Investing in success

November 7, 2014

This article first appeared on the IPG website, November 2014

Peter Faber of Fox Williams, hosts of the IPG’s recent Meet the Investors event, shares ten tips for publishers seeking investment 

1.  Choose the right type of investment
The type of investment you need will depend on your aims, but debt finance, angel investment and venture capital or private equity are the main options.

Debt finance tends to fund capital over the medium-term, and is usually secured and / or guaranteed. Angel investment is more suited for start-ups and early growth, and comes from high net-worth individuals, either individually or collectively, for whom there are important tax relief incentives. Their typical investments are between £20,000 and £500,000, though the average is below £100,000. You will usually be expected to give up some equity ownership, with the rate of return reflecting the investors’ perceived risk. Venture capital or, at the higher end, private equity is for more ambitious projects, with investments ranging from £200,000 upwards. It often funds business expansion or acquisitions or the development of major new products or IT.

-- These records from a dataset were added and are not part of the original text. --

DFT-r2SCAN predicts that GaLaAsF (P4/nmm) has a volume of 20.7 Å³/atom.

PET-OMAD-S+D3(BJ) (machine-learned potential) gives Hf2ZrTiS8 (Pm) a volume of 19.7 Å³/atom.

Computed values

Task: estimate the r²SCAN result for Sc2TiN3 (#139).
Answer: net spin moment 0.00 Bohr magnetons per atom

Task: estimate the PBEsol result for SrNiSi3 (#107).
Answer: density 4.59 g cm⁻³, signed distance to the hull of all other phases (positive above) -30 meV atom⁻¹ and D(E_F) 0.32 per eV per atom

In the lab, the (321) surface of Mo (Im-3m) shows a work function of 4.14 eV ((321) face, relative to emitter average, field emission).
Task: estimate the r²SCAN result for a (3 2 1)-oriented body-centered cubic molybdenum surface.
Answer: work function φ 4.24 eV

Q: What does Boltzmann equation in r2SCAN+U give for BaSr2Y2Cu2PtO10 (#12) (temperature: 300, grain: 20) (remark: without scattering by spins)?
A: The directionally averaged κ_L at 300 K (BTE, r2SCAN+U) is 1.57 W m⁻¹ K⁻¹, the r2SCAN+U BTE phonon thermal conductivity κ_ph in the direction of poorest heat conduction at 300 K is 1.33 W m⁻¹ K⁻¹, the κ_lat anisotropy ratio (max/min) at 300 K from BTE calculations using r2SCAN with a Hubbard U correction is 1.32 and the orientationally averaged lattice contribution to the thermal conductivity for a crystallite size of 20 nm at 300 K (DFT+U, r2SCAN functional) is 1.27 W m⁻¹ K⁻¹.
Calculated properties

With DFT-PBEsol, we obtain for AlPSe4 (space group I-4) a calculated band gap of 1.05 eV.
Na2Cr3As3 (space group Pm) | r²SCAN | total magnetic moment per atom: 0.0 μB/atom
As4Pd7Rb2 (space group R-3m) | GGA-PBEsol | total magnetic moment per atom: 0.0 μB/atom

First-principles data

## Ag2HgGeTe2S2 [C2]
MACE-MPA-0 (machine-learned potential) results
volume: 28.3 Å^3/atom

First-principles data

PBEsol predicts that Ta5W3 (Im-3m) has a formation energy per atom of -0.06 eV atom⁻¹.

r2SCAN gives tetragonal Ba₂PdAu₃Zn₄ (No. 115) an a-axis lattice constant of 4.659 Å and a lattice parameter c of 10.23 Å.

PBEsol gives monoclinic Co₂Pd₂Ni₅ (No. 12) a bulk modulus B of 221 GPa.

vdW-DF-cx gives the (0 1 0) facet of orthorhombic MoRuAl₄ (No. 65) (16.9-Å-thick slab) a computed band gap Eg of 0.00 eV.

PET-OMAD-S (machine-learned potential) gives tetragonal Au₂Sn (No. 139) a volume per atom of 19.3 Å³/atom.

HSE12s predicts that the (1 0 0) facet of tetragonal ScRhPtIn (No. 119) (12.8-Å-thick slab) has an electronic density of states near the Fermi level (within about 0.2 eV) of 0.359 states/eV per atom.

PBEsol gives orthorhombic MgZn₃Se₂S₂ (No. 35) a volume per atom of 21.6 Å³/atom.

r2SCAN predicts that Nb substituting for Si in beta-Sr2SiO4 (P21/c) (1 in 4) has a computed maximum gap around the Fermi energy of 2.953 eV and a computed energy of the lowest unoccupied state relative to the highest occupied state of 1.252 eV.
GdCrGe3 in P63/mmc
functional: PBE+U
magnetic moment: 1.14 μB per atom

Zn5SSe4 in R3m, no. 160, +0.5% (0001) biaxial strain
functional: PBE+D3(BJ)
computed band gap: 1.40 eV
experiment: ZnS0.2Se0.8 (P63mc): band gap 2.84 eV (nanostructure, UV-vis absorption edge)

Simulation summary

When Si4PN3 [C2/m] is calculated with r2SCAN0 (remark: doubtful: it includes the strain energy of another functional's geometry), the mixing energy relative to SiN and SiP in the Pnnm structure is 297.5 meV per atom.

When the (11-20) MgPbS3Sn surface [P3m1] (9.9 Å slab) is calculated with HSE06, the ionization potential is 4.52 eV. When Te substituting for Bi (site 3 of 3) in Y4SbBi3 [P2/c] (16.7% Te) is calculated with PBEsol, the density of states within about 0.4 eV of the Fermi level is 0.229 states/eV per atom. We ran r²SCAN+rVV10 on a neutral Ga vacancy in InGaAl4Sb6 [Pm] (48-atom cell, from the pure elements) (remark: doubtful) and found that its formation energy is 2.41 eV. When NbS [P-6m2] is calculated with PBEsol+DMFT, the largest lasting moment of a d shell in the paramagnet is 0.134 μB and the largest instantaneous moment of a d shell is 1.715 μB. When a Bi_Te center (site 1 of 4) in a sheet of GeSb4SnTe8 (sublattice concentration 1/16) is calculated with PBEsol, the work function is 4.82 eV. When the (1 0 0) Ga2LaPdSi surface [Imm2] (12.5 Å slab) is calculated with PBEsol, the density of states within about 0.2 eV of the Fermi level is 0.405 states/eV per atom. We ran r²SCAN+SOC on a N_S center in Cu2GeS2Te [Imm2] (sublattice concentration 1/10) (remark: doubtful: it includes the strain energy of another functional's geometry) and found that its substitution energy is 2.21 eV. When Al2CuPd [P4/mmm] is calculated with r²SCAN+rVV10, the density of states within about 0.4 eV of the Fermi level is 0.195 states/eV per atom. When D019 SnTi3 [P63/mmc] is calculated with r2SCAN, the lattice constant a is 5.889 Å and the lattice constant c is 4.749 Å. In the lab, it shows a = 5.9 Å (Ni3Sn type). When CaYPd5Si2 [P4/mmm] is calculated with MS1, the density of states within about 0.4 eV of the Fermi level is 0.436 states/eV per atom. We ran PBEsol on Hf3Co2Ge3 [Cmcm] and found that its density of states within about 0.4 eV of the Fermi level is 0.696 states/eV per atom. When a 2D slab of Se6Sn2V [C2/m] (1-layer) is calculated with r²SCAN+D3(BJ), the cleavage energy is 0.33 J/m². We ran HSE06 on PdAu6 [P4/mmm] and found that its density of states within about 0.4 eV of the Fermi level is 0.227 states/eV per atom. We ran HSE06 on the (100) surface of PdAg3 [Pmmn] (11.6 Å film) (remark: doubtful: it includes the strain energy of another functional's geometry) and found that its surface energy is 0.88 J/m². When the (100) surface of BaAg2In2 [P4/nmm] (9.5 Å film) is calculated with WC, the density of states within about 0.2 eV of the Fermi level is 0.733 states/eV per atom. When the (10-11) Co6Si6Ta surface [P6/mmm] (7.3 Å slab) is calculated with HISS (remark: doubtful: it includes the strain energy of another functional's geometry), the surface energy is 2.61 J/m².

2.  Satisfy your investors’ criteria
Potential investors look for businesses with a quality product, good cashflow and the potential for growth. A robust digital presence, a strong backlist and evidence of international potential can also be attractive. Investors invariably look carefully at the quality of management teams too, and like to see evidence of capable and committed leaders and efficient structures. And of course they will be seeking a return on their investment and a route map to an exit in due course.

3.  Pick the right investor
Choosing your investor should be about much more than the money on offer. Make sure yours has a good understanding of the publishing sector, and consider if they will be able to contribute strategic or management advice. Can they help you find new business or recruit the right people? Might they be able to source more funding for you? And are their ideas about an exit from the business in tune with yours?

4.  Get good advisers
Appoint advisers early on, and look for those with plenty of experience of the commercial and legal issues so you can reduce your burden. Advisers will help with the valuation, selection and terms of potential investors, and can assist in preparing and presenting your financial information and business plan and subsequently with documenting and managing the investment process. It obviously helps if they understand your sector or niche, too.

5.  Be ready for due diligence
The scale of the investor’s due diligence will depend on the size and nature of the investment, but it can be substantial. Prepare for it by readying your business plan, accounts and statutory information, and get all your contracts—with authors, rights partners, distributors, staff and so on—in good order. Polish up your tax affairs and property arrangements, and try to forecast any issues that might be raised during due diligence. It will all help to make the process much smoother.

6.  Understand the value implications
You will need to work out how much equity you want to release, as well as the balance between options like preference shares and debt as well as equity. Extra costs like investors’ fees and various professional fees will also need to be factored in.

7.  Realise what it means for management control
Getting investors on board generally requires more corporate governance. Investors are likely to want to be represented on the board, and may wish to have consent rights for any important decisions taken by management or shareholders. You will also need to provide them with good and timely management and accounting information.

8.  Know what will happen to equity
Investment has implications for management’s equity in the business. Think about how much you are prepared to dilute your equity, and if there are any issues around it that might arise in the future.

9.  Understand your personal liabilities
External investment is likely to mean some additional personal liabilities for management. New service agreements and non-compete restrictions are quite possible, and personal undertakings about the current business and its future conduct will have to be considered. Advisers will be able to help with tax implications too.

10.  Control the investment process
Remember that you need to control the process. Plan it in detail so you can minimize disruption to your day-to-day business and maintain confidentiality throughout. Good legal advisers will be able to help with this and with the key documents like non-disclosure agreements, heads of terms and shareholders’ and service agreements. Inevitably it is a process that takes time—but the benefits to your business at the end of it can be huge.